While Linn-Mar has gained an enviable reputation in the past decade for its shuttle hurdle relay teams, having back-to-back elite runners in the same event is a rarity. Stamp said both Dunn and Ophoff, though dissimilar in some ways, prove his point that attitude and attention to detail pay off in their track speciality.

Dunn has more raw speed, but Ophoff more strength.

“The key is, they’re both very efficient. They spend as little time in the air as possible. They keep contact with the ground," said Stamp.

For their part, both hurdle phenoms said Stamp has made them into winners, both on and off the track.

“I came into high school with kind of a chip on my shoulder,” said Dunn, who may compete in as many as four events at Drake this weekend. “He saw something in me. He made me into a hurdler, but he made me into a better person, too. He’s a life coach and a track coach.”

Ophoff, who plans to study civil engineering and compete in the hurdles at Iowa State next year, credits his coach for his achievements in school as well as on the track.

“Coach Stamp is all about maximizing your potential.
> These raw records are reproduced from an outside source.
- In₂BiAs in I4̄2d, no. 122: r2SCAN+rVV10 mean on site force constant (In) 111 N/m, mean on site force constant (Bi) 122 N/m, mean on site force constant (As) 136 N/m
- AuInSnSe3 in Cmcm, holes: HSE06 with spin–orbit coupling Seebeck coefficient at 300 K (doping 1e+18 per cm³) 421 μV/K, Seebeck coefficient at 300 K (doping 1e+19 per cm³) 228 μV/K, Seebeck coefficient at 300 K (doping 1e+20 per cm³) 87 μV/K, Seebeck coefficient at 300 K (doping 1e+21 per cm³) 18 μV/K
- CuPt-ordered GaAs₀.₅P₀.₅ in R3m, no. 160, hole carriers: r2SCAN with spin–orbit coupling highest power factor over relaxation time (with a coefficient of at least 100 microvolt per K, 300 K) 6.6 ×10¹⁰ W/(m K² s), highest power factor over relaxation time (with a coefficient of at least 100 microvolt per K, 600 K) 30 ×10¹⁰ W/(m K² s)
- Cs₂SnS₃ in C2/m, no. 12, at 300 K: r2SCAN+rVV10 frequency below which heat is carried in 100 nm grains (50%) 26 cm-1, frequency below which heat is carried in 100 nm grains (90%) 76 cm-1
- Cu₂MgSiTe₄ in I4̄2m, no. 121: r2SCAN+rVV10 volume 27.4 Å³ per atom
- BaCaFeN2 in C2/m: r²SCAN mean on site force constant (Ba) 94 N/m, mean on site force constant (Ca) 108 N/m, mean on site force constant (Fe) 266 N/m, mean on site force constant (N) 155 N/m
- AuRhO₂ in P6₃/mmc, no. 194: r²SCAN strongest infrared line 585 cm-1, strongest infrared line's intensity 1131 km/mol, total infrared intensity 1471 km/mol, highest polar longitudinal frequency 668 cm-1
- Ag₂MgSnTe₄ in I4̄2m, no. 121: r2SCAN+rVV10 (remark: without LO-TO splitting) top optical phonon 255 cm⁻¹
- orthorhombic PdSn, Sn 3d, reference: white tin, in space group 141: r²SCAN binding energy from the Fermi level 485.10 eV, binding energy shift 0.20 eV, initial state part of the shift 0.06 eV, screening part of the shift 0.15 eV
- La₂SiO₅ in P2₁/c, no. 14: r²SCAN mean on site force constant (La) 190 N/m, mean on site force constant (Si) 687 N/m, mean on site force constant (O) 228 N/m
- Ba₂InAlO₅ in P6₃/mmc, no. 194, hole carriers: r2SCAN with spin–orbit coupling Seebeck coefficient at 900 K (doping 1e+18 per cm³) 815 μV/K, Seebeck coefficient at 900 K (doping 1e+19 per cm³) 617 μV/K, Seebeck coefficient at 900 K (doping 1e+20 per cm³) 418 μV/K, Seebeck coefficient at 900 K (doping 1e+21 per cm³) 216 μV/K
- CuMnSbO₆ in P4₂nm, no. 102: r2SCAN+U and HSE06 elastic constant (C11) 270 GPa, elastic constant (C12) 194 GPa, elastic constant (C13) 142 GPa, elastic constant (C33) 454 GPa, elastic constant (C44) 123 GPa, elastic constant (C66) 204 GPa
- stannite-type Cu₂ZnGeS₄, electron carriers: PBEsol on HSE06 bands with spin–orbit coupling drift mobility at 300 K 870 cm²/(V s), weighted mobility at 300 K 85 cm²/(V s), diffusion coefficient at 300 K 22 cm²/s, momentum relaxation time at 300 K 110 fs, acoustic branches share of resistance to nearest 5 percent 0.00, conductivity mass at 300 K 0.23 m_e
- Ba₆Ru₃O₁₄ in P3, no. 143: r²SCAN (remark: without LO-TO splitting) top optical phonon 805 cm⁻¹
- Cu2CdSnTe2S2 in Fmm2, electrons: HSE06 with spin–orbit coupling Seebeck coefficient at 900 K (doping 1e+18 per cm³) -262 μV/K, Seebeck coefficient at 900 K (doping 1e+19 per cm³) -281 μV/K, Seebeck coefficient at 900 K (doping 1e+20 per cm³) -132 μV/K
- chalcopyrite MgSiP2 in I-42d: r²SCAN Frohlich coupling (hole) 0.33, Frohlich coupling (electron) 0.29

He’s taught me that if you work hard in school or in the hurdles, anything is possible.”

The coach himself, who returned to the classroom nine years ago to teach industrial technology at Oak Ridge Middle School, described himself as “a builder and a teacher.”

“I built houses, and I build hurdlers. I’m passionate about sharing my knowledge. And I work extremely hard to teach my guys how to become successful. That’s my mission.”